In all, this book is a case study in what women will do to possess a little power, even if that power is largely illusory. And, as far as I can tell, these “hard-working individualists” have been appointed to every job they’ve ever had, which makes it difficult to swallow when they admonish others to “keep trying” in this rotten, getting-worse-by-the-day economy. These are women who took advantage of the system, choked down corporate seed from time to time, used their vaginas to attain positions, and then locked up those same vaginas once the corner office was secured. They are “women” on the ascent, then humorless she-men once the competition has been dispatched. They are Bushwomen.
And then there’s Bush’s wife. While not mentioned in the book, she deserves her own bit of attention. First of all, I hate Laura Bush. Not in the same way that I despise Julia Roberts or Ann Coulter, but I hate her just the same. As First Lady, she is the least interesting woman since Pat Nixon, although both broads had to deal with intolerable husbands, which might excuse certain behavior. But it’s not any political stance or controversial opinion that stirs the fires of my rage, but rather the complete lack of any perspective. In other words, Laura Bush has no ideas at all, and even if she did her lack of expression is inexcusable for an individual with her potential audience. More than that, though, I find Laura Bush so repellant because she is the exact sort of woman that appeals to Republicans — brainless, subservient, and deferential to the real folks in charge — the men.

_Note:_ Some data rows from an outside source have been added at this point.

Simulation summary

formula; space group; case; functional; result; experiment
FeAs2; Pnnm; -1.5% uniaxial strain along [100]; DFT (PBEsol); calculated E_g (direct) 0.457 eV; -
LiMgPdSn; F-43m; -; PET-OMAD-S (machine-learned potential); formation enthalpy -0.6 eV atom⁻¹; -
rock-salt scandium antimonide; Fm-3m; -; DFT (PBEsol); B_0 72 GPa; bulk modulus 58 GPa (powder, synchrotron X-ray diffraction under pressure)
ordered Mg0.5Hg0.5O; P-4m2; -; DFT (PBEsol); formation enthalpy -1.4 eV atom⁻¹; -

Computed values

* ScCu4P2 (P42/mnm): r²SCAN density of states N(E) averaged over approximately EF ± 0.4 eV 0.246 states/eV per atom
* AgNiLaSi₂ (#129): r2SCAN+rVV10 density of states N(E) averaged over approximately EF ± 0.4 eV 0.349 states/eV per atom
* Ag₃MgBa₃ (#2): r²SCAN density of states N(E) averaged over approximately EF ± 0.4 eV 0.677 states/eV per atom
* HfCrAs (P31m), Mo substituting for Cr, 1 in 9: HSE06 density of states N(E) averaged over approximately EF ± 0.4 eV 0.405 states/eV per atom
* A15 SnTa₃, Bi_Sn defect, 25% Bi substitution: TASK density of states N(E) averaged over approximately EF ± 0.4 eV 0.773 states/eV per atom
* Hf3Ti2W (Cmmm): LDA density of states N(E) averaged over approximately EF ± 0.4 eV 1.529 states/eV per atom
* Ca2Ni (Pnma): r²SCAN density of states N(E) averaged over approximately EF ± 0.4 eV 0.782 states/eV per atom
* Y₈GeP₃Te₄ (#166): HSE06 density of states N(E) averaged over approximately EF ± 0.4 eV 0.274 states/eV per atom
* Sc3C2 (P-3m1): LDA density of states N(E) averaged over approximately EF ± 0.4 eV 0.463 states/eV per atom
* MnLaSiN (#129), vanadium replacing Mn, site fraction 1/8: PBEsol density of states N(E) averaged over approximately EF ± 0.4 eV 0.455 states/eV per atom, spin polarisation in the vicinity of the Fermi level 25.20 %, total spin moment ms of the cell 8.589 μB, largest on-site spin moment 1.672 μB
* V4Cr2Mn3 (P-3m1), neutral V-on-Cr antisite, 36-atom cell: PBEsol density of states N(E) averaged over approximately EF ± 0.4 eV 0.718 states/eV per atom
* Pt₂Se₃Te (#10), V_Se× defect (site 3 of 3), 24-atom supercell: rVV10 density of states N(E) averaged over approximately EF ± 0.4 eV 0.374 states/eV per atom
* GaZn₂NiIr₂Zr₃ (#8): rVV10 density of states N(E) averaged over approximately EF ± 0.4 eV 0.645 states/eV per atom
* Nb₁₁ScHf₄C₁₆ (#71): mBEEF density of states N(E) averaged over approximately EF ± 0.4 eV 0.304 states/eV per atom
* Pt₄Ti₃ZrSi₄ (#6), V_Pt× defect (site 3 of 4), 24-atom supercell: rMS-RPBEl density of states N(E) averaged over approximately EF ± 0.4 eV 0.452 states/eV per atom
* Pd₂Ta (#71), Bi_Ta defect, site fraction 1/9: r2SCAN+SOC density of states N(E) averaged over approximately EF ± 0.4 eV 0.579 states/eV per atom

First-principles data

Crystal, Symmetry, Theory, G-modulus [GPa], Young's modulus of elasticity [GPa], Poisson ratio, Mass per unit volume [g/cm3], Incompressibility K [GPa], Elastic anisotropy index Aᵁ
monoclinic Sr-In-Ga compound SrInGa, C2/m, r²SCAN, 27.0, 67.0, 0.24, 5.66, 42.9, 0.64
tetragonal Y-Sc-Rh compound Y3ScRh4, P4/mmm, r²SCAN, 40.0, 108, 0.35, 7.87, 123, 0.07
monoclinic Y4Te3S4, C2/m, r2SCAN+rVV10, 27.5, 71.0, 0.29, 4.76, 56.5, 0.62
cubic AuSbAs, P2_13, r²SCAN, 32.1, 86.2, 0.34, 9.55, 90.1, 0.21
rhombohedral Mg-Ni-Ga compound MgNi4Ga3, R-3m, r²SCAN, 56.3, 150, 0.33, 7.93, 149, 2.0
CrMnRuGe, F-43m, r²SCAN, 73.8, 192, 0.30, 8.63, 164, 2.1
tetragonal HoBi2O4I, P4/mmm, r²SCAN, 42.5, 107, 0.26, 8.75, 67.3, 1.3
tetragonal Sr3AsBrCl2, P4/mmm, r2SCAN+rVV10, 22.9, 56.5, 0.24, 3.56, 35.6, 1.2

Computed values

compound	case	functional	remark	O 1s BE shift (after adding the work function of the surface without adsorbates, reference: O attached to C in CO$_2$ vapor) [eV]
O-precovered Ru(0001) (0.25 ML, hcp sites, 2×2)	O atom (bonded to C, and to Ru of the surface) of intact adsorbed CO2, coverage 0.99 per nm²	RPBE ΔSCF on r2SCAN+rVV10 geometries	not checked against measurements	-2.09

lithium interstitial in amorphous SiO2, net charge +1, Fermi energy at midgap, cell average over ground-state sites / HSE06 on r2SCAN geometries (remark: not checked against measurements; a learned potential made the glass) / solution energy referenced to the isolated Li atom: -3.56 eV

Computed values

Q: What does r2SCAN+D3(BJ) give for Li$_{2}$Mg [Cmcm]?
A: The volume per atom is 19.9 Å^3/atom.

Q: What does MACE-MPA-0 (machine-learned potential) give for Sr2FeO3Cl [P4/nmm] (remark: not the ground state)?
A: The volume per atom is 16.5 Å^3/atom.
Experimentally, Sr2FeO3Cl (P4/nmm) has a volume of 15.72 Å³/atom (diffraction).

Q: What does GGA-PBEsol give for CoNiCu [Imm2]?
A: The volume per atom is 10.7 Å^3/atom.

Q: What does GGA-PBEsol give for RuPt [P$\bar{6}$m2]?
A: The volume per atom is 14.2 Å^3/atom.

DFT results

InGaZnO4 in the amorphous phase, O atom (bonded to 1 In, 2 Ga and 1 Zn; 3.43 Å from the defect) at interstitial H (charge +1; as a hydroxyl; nearest metals Ga at 2.4 Å, Zn at 2.4 Å, Zn at 2.5 Å, Zn at 2.8 Å and Ga at 2.9 Å) by r2SCAN meta-GGA (remark: not checked against measurements; a learned potential made the glass; without the cell's charged background, about 0.2 eV higher per unit of positive charge; with the core hole its sign may differ) → O 1s binding energy shift in the initial-state approximation, relative to the O mean in the pristine film 1.06 eV, defect-induced initial-state shift in the O 1s binding energy of the same atom 0.61 eV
Simulation summary

| Crystal | Space group | Theory | Remark | Calculated band gap [eV] |
|---|---|---|---|---|
| Tm(OH)3 | #161 | HSE06 | 4f levels left out | 6.19 |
Q: What does r2SCAN give for SrCu2Zn (space group R-3m)?
A: The ρ0λ within the basal plane is 9.016 10⁻¹⁶ Ω m² and the out-of-plane (c-axis) ρλ product is 24.55 10⁻¹⁶ Ω m².

Task: estimate the PBEsol result for Li3UO4 (space group I4/mmm) (+3% uniaxial strain along [100], other dimensions held) (remark: without LO-TO splitting).
Answer: top zone-centre optical mode 604 cm^-1

Task: estimate the MS0 result for Ge2Sn4SiC (space group #38).
Answer: average DOS within approximately ±0.2 eV of the Fermi level 0.160 states/eV per atom

Task: estimate the revTPSS result for LiSc2AuO2Te2 (space group #115) (remark: doubtful: it includes the strain energy of another functional's geometry).
Answer: ΔEf -1.85 eV per atom

Q: What does GLLB-SC give for Li4NCl (space group #166) (+1% biaxial strain parallel to (0001), zero out-of-plane strain)?
A: The calculated Eg is 4.19 eV.

Q: What does PBEsol give for CdZnSi2SbP3 (space group #1) (pressure: 4 GPa) (remark: without LO-TO splitting)?
A: The top zone-centre optical mode is 500 cm^-1.

Q: What does MACE-MPA-0 (machine-learned potential) give for Mg4S2SeTe (space group #121)?
A: The elastic stiffness c44 is 24.54 GPa, the Poisson's ratio (Voigt–Reuss–Hill average) is 0.338, the aggregate compressional wave velocity VP is 4.988 km s⁻¹, the polycrystalline transverse sound velocity is 2.465 km s⁻¹ and the θD from the mean sound velocity is 275.1 K.

Task: estimate the r2SCAN+D3(BJ) result for ZnHg2SeTe2 (space group P3m1).
Answer: ΔEf -0.30 eV per atom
{"formula": "CuTiP", "sg": "#62", "xc": "r2SCAN meta-GGA", "nearest neighbours (Cu–P) [Å]": 2.34, "nearest neighbours (Ti–P) [Å]": 2.52}
{"formula": "PtSi₆₄", "sg": "#166", "xc": "r2SCAN meta-GGA", "distance to the next valence band [eV]": 0.00}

First-principles data

- W₂Se₃S (space group #8), (100) plane strained biaxially by -1.5%: r2SCAN+rVV10 (remark: doubtful) average electron effective mass 0.49 m₀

* Mg4Ge3Se5Te2 (R3m, no. 160): SCAN theoretical band gap 0.7 eV
* Al5Cu2AgNi2 (C2/m, no. 12): SevenNet-0 (machine-learned potential) bulk elastic modulus 103 GPa
* MgBi2O4 (C2/m), at 4.5 GPa: DFT-HSE06 V/N 14 Å³ per atom
* Cr2Ba3O8 (R-3m, no. 166): AM05 theoretical band gap 0.0 eV
* MgCd3Zn2Se6 (P3m1): DSH theoretical direct gap Eg,dir 2.260 eV
* CuPS3 (P42/mnm): DFT-PBEsol (remark: doubtful: the result may have an error that comes from the set-up or the analysis) electron band mass 1.83 m_0
* Ag3Pt (P6_3/mmc, no. 194), started as P63/mmc: DFT-r2SCAN V/N 18 Å³ per atom
* scheelite-type CaMoO4 (I41/a), +1.6% biaxial strain in the (100) plane: DFT-HSE06 V/N 13 Å³ per atom; vs expt.: unstrained CaMoO4 (I41/a): volume 12.99 Å³/atom (298 K, diffraction)
* TiVCr2N4 (Pmm2), at 1.5 GPa: DFT-PBEsol (remark: doubtful) cell length a 2.948 Å, cell length b 4.101 Å, c 5.703 Å, D_calc 6.235 g/cm^3, mean nearest-neighbour distance 2.028 Å, shortest bond length from Cr to its first coordination sphere 2.007 Å
* WSi2 (Pnma, no. 62), -0.8% biaxial strain in the (001) plane: DFT-HSE06 density of states N(E) averaged over approximately EF ± 0.4 eV 0.069 states/eV per atom, strain energy 2.758 meV/atom, mean in-plane normal stress in the tension-positive convention -3.975 GPa
* TaRu3O8 (C2/m), at 5 GPa: DFT-PBEsol cell length a 9.134 Å, cell length b 6.044 Å, c 4.583 Å, D_calc 8.037 g/cm^3, mean nearest-neighbour distance 1.948 Å, mean Ta-site bond distance (CN = 6) 1.979 Å
* K3TeO3F3 (R3, no. 146), +3% biaxial strain in the (0001) plane: SevenNet-l3i5+D3(BJ) (machine-learned potential) V/N 18 Å³ per atom
* C10H24P2O4 (C2/m, no. 12), -2% uniaxial strain along [001]: r2SCAN+D3(BJ) V/N 9 Å³ per atom
* ZrTa2Se4Te2 (P3m1): SevenNet-l3i5 (machine-learned potential) (remark: doubtful: it includes the strain energy of another functional's geometry) formation energy from the elements -0.8 eV/atom
* AlPt2CaSi (P4/nmm, no. 129): AM05 formation energy from the elements -1.0 eV/atom
* Cu6Ba3SiGe2 (C2/c, no. 15): DFT-r2SCAN density of states N(E) averaged over approximately EF ± 0.4 eV 0.403 states/eV per atom, total energy with respect to the C2/m configuration with 67% unlike-atom pairs -0.019 meV/atom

DFT results

As measured, CaSnO3 (Pnma) has a bulk modulus of 163 GPa (GdFeO3-type perovskite, isothermal, from high-pressure compression). RPBE gives CaSnO3 (space group #62) a bulk modulus of 131 GPa.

DFT results

Compound; Symmetry; Case; Theory; Result
Y₅Te; P4/mmm; -; optB88-vdW; electronic DOS in a window of about ±0.4 eV centered on the Fermi energy 1.376 states/eV per atom
Ru₃CuAl₂; P3̄m1; -; HSE12s; calculated band gap 0.00 eV
InGa₂Al₂Sb₅; Cm; (010) surface, 8.8 Å film; optPBE-vdW; VBM depth below vacuum 4.86 eV
NbPd₂Al₃; P4/mmm; (101) surface, 8.5 Å film; MS-PBEl; calculated band gap 0.00 eV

reaction Ru(dmbd)(CO)3* → Ru(dmbd)(CO)2* + CO* on Ru(0001) precovered with 7.5 NH per nm², 1.59 nm² cell, dmbd: 2,3-dimethylbutadiene by optB88-vdW//rev-vdW-DF2 (remark: the same calculation in rev-vdW-DF2 missed its lab check on clean surfaces' barriers) -> intrinsic activation energy of the surface step, from the adsorbed reactant 0.15 eV, transition-state energy referenced to the vapor-phase reactant -2.59 eV, ΔETS relative to the clean surface (gas-phase reference for both) 0.77 eV
MoOBr3(a) → MoOBr2(a) + Br(a) on the Mo(110) surface with a preadsorbed carbon density of 8.9 atoms/nm², surface cell area 1.12 nm² by RPBE//rev-vdW-DF2 (remark: the surface itself rearranges; an adsorbed state may be short-lived; the layer has a lower arrangement that the search missed; may include a further rebuilding of the surface) -> intrinsic activation energy of the surface step, from the adsorbed reactant 0.00 eV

Computed values

When tetragonal SiGe [No. 91] is calculated with DFT-LDA, the mean atomic volume is 20.9 A^3/atom.

When Sc3S4 [C2/m] (-2.25% biaxial strain in the (010) plane) is calculated with AM05, the average DOS within approximately ±0.2 eV of the Fermi level is 0.289 states/eV per atom.

When Al6N5As [R3] is calculated with WC (remark: doubtful: it includes the strain energy of another functional's geometry), the heat of formation is -1.11 eV per atom.

When monoclinic ScCsH₂P₂O₈ [No. 14] is calculated with r2SCAN+D3(BJ), the mean atomic volume is 12.7 A^3/atom. In the lab, ScCsH2P2O8 (P21/c) shows a volume of 12.88 Å³/atom (295 K, diffraction).

When tetragonal Au₂KP [No. 122] ((001) biaxial strain, ε = +1.5%) is calculated with r2SCAN meta-GGA, the a is 5.880 angstrom, the unit cell dimension c is 14.41 angstrom, the ρ is 6.185 g/cm^3, the mean distance to the closest neighbouring atom is 2.652 angstrom, the smallest first-neighbour distance of potassium is 3.612 angstrom and the longest K bond length in the first coordination shell is 4.158 angstrom.

We ran r2SCAN meta-GGA on Ba3ScMn2O9 [P-3m1] and found that its mean atomic volume is 12.7 A^3/atom.

When monoclinic PdGd₄O₇ [No. 12] is calculated with SevenNet-0 (machine-learned potential), the bulk modulus B is 121 GPa.

When rhombohedral boron nitride is calculated with BEEF-vdW (remark: doubtful: it relaxed to a cell whose proportions differ from the given one's by over 8%), the mean atomic volume is 9.9 A^3/atom. In the lab, BN (F-43m) shows a volume of 5.91 Å³/atom (diffraction).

Laura is always in the background; a simpering dope with a plastic grin who always appears that she’s about to burst into tears at any moment. If you had to explain multisyllabic words to your husband every ten minutes, you’d be frustrated too. Whenever she speaks it is as jarring as that moment in Silent Movie when Marcel Marceau broke the taboo of mimes everywhere. One can imagine her response to inquisitive reporters being something like, “Not now gentlemen, I simply must darn Georgie’s socks and then read him a bedtime story.” She’s so offensively maternal and benign that one hopes for the release of some orgy photos to break the tedium. Hell, I’d like to know more about that car accident from her past where she killed her best friend. Now that’s interesting; not this “I am a teacher” crap, given the fact that she hasn’t seen the inside of a classroom since the Ford Administration.
But Americans seem to love her, probably because they grew tired of eight of years of Hillary Clinton, a woman who actually possessed the gray matter to express intelligent opinions. Where Clinton was fiery, bold, and aggressive, Bush is lazy, silly, and totally irrelevant. I could imagine a hot night in the sheets with Hillary; a little wine, a little conversation, then a quick S&M adventure to keep me honest. From Laura, all I could imagine is a dull lecture about the Dewey Decimal System, or the best way to get out a grass stain. Clinton was and is a woman of the world; an ambitious, savvy individual who wants to change the world and doesn’t give a shit who she alienates. Bush is all about “harmony,” and would rather let her vapid husband speak for her, which is ironic given that he can barely speak for himself.